## Work task
Exactly as they appear below, repeat the lines from the one with "Calculated properties" through the one with "With DFT (PBE), we obtain for the (010)", and no others.

Stored data entries:
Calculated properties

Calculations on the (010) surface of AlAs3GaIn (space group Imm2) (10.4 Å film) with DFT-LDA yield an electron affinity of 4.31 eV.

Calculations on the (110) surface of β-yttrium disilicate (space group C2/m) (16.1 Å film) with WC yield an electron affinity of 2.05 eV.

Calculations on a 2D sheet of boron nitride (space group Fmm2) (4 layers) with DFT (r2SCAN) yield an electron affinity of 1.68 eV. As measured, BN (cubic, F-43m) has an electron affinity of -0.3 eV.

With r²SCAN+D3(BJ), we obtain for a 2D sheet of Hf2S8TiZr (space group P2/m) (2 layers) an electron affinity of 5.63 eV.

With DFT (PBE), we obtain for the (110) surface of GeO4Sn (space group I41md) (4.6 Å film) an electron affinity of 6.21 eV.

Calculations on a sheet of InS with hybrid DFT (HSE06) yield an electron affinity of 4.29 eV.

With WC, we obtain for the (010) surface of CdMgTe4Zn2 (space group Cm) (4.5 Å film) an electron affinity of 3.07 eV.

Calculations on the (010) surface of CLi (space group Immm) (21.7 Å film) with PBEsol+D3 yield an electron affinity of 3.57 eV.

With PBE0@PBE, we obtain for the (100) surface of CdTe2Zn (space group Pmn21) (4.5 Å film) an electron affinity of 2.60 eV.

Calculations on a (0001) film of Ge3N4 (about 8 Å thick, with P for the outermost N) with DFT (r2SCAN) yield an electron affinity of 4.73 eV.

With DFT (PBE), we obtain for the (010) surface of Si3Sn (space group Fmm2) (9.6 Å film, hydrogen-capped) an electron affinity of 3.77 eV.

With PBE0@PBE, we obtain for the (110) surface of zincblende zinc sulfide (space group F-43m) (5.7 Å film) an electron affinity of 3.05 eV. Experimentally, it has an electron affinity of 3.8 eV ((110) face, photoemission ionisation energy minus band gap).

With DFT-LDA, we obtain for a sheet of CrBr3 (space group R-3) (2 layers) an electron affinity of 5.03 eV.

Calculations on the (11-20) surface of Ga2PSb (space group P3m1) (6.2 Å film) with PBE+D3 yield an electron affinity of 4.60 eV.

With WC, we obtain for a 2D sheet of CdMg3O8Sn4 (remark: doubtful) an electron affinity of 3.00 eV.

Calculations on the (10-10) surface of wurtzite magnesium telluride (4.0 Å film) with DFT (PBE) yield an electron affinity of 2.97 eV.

* * *

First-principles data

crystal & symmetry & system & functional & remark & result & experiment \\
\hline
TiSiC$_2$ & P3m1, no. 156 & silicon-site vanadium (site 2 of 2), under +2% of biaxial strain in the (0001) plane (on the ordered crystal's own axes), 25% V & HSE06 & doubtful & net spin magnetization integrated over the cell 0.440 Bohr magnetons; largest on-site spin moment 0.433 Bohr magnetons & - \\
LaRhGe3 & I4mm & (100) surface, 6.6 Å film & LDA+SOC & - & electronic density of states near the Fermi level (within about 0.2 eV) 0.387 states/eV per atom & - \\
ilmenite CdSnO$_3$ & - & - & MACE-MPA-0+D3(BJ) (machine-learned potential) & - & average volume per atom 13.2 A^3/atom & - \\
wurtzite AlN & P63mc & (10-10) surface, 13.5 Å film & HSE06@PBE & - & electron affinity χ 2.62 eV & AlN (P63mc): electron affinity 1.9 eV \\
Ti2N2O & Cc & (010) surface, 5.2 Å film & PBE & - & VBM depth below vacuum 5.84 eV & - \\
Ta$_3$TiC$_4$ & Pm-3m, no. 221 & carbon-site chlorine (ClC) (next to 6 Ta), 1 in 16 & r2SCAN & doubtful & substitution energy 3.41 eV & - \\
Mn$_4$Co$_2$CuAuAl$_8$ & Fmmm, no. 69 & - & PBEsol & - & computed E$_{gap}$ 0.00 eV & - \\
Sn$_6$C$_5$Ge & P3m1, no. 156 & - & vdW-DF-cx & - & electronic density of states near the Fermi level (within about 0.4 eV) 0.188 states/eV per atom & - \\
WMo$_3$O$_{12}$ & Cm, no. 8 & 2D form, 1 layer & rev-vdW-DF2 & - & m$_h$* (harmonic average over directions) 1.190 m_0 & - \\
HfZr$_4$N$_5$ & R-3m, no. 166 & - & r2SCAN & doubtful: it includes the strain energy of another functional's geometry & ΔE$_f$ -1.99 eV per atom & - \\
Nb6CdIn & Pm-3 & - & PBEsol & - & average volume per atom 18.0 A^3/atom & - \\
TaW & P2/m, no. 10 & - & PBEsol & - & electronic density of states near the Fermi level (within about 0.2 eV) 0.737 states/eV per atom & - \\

## Response area
Calculated properties

Calculations on the (010) surface of AlAs3GaIn (space group Imm2) (10.4 Å film) with DFT-LDA yield an electron affinity of 4.31 eV.

Calculations on the (110) surface of β-yttrium disilicate (space group C2/m) (16.1 Å film) with WC yield an electron affinity of 2.05 eV.

Calculations on a 2D sheet of boron nitride (space group Fmm2) (4 layers) with DFT (r2SCAN) yield an electron affinity of 1.68 eV. As measured, BN (cubic, F-43m) has an electron affinity of -0.3 eV.

With r²SCAN+D3(BJ), we obtain for a 2D sheet of Hf2S8TiZr (space group P2/m) (2 layers) an electron affinity of 5.63 eV.

With DFT (PBE), we obtain for the (110) surface of GeO4Sn (space group I41md) (4.6 Å film) an electron affinity of 6.21 eV.

Calculations on a sheet of InS with hybrid DFT (HSE06) yield an electron affinity of 4.29 eV.

With WC, we obtain for the (010) surface of CdMgTe4Zn2 (space group Cm) (4.5 Å film) an electron affinity of 3.07 eV.

Calculations on the (010) surface of CLi (space group Immm) (21.7 Å film) with PBEsol+D3 yield an electron affinity of 3.57 eV.

With PBE0@PBE, we obtain for the (100) surface of CdTe2Zn (space group Pmn21) (4.5 Å film) an electron affinity of 2.60 eV.

Calculations on a (0001) film of Ge3N4 (about 8 Å thick, with P for the outermost N) with DFT (r2SCAN) yield an electron affinity of 4.73 eV.

With DFT (PBE), we obtain for the (010) surface of Si3Sn (space group Fmm2) (9.6 Å film, hydrogen-capped) an electron affinity of 3.77 eV.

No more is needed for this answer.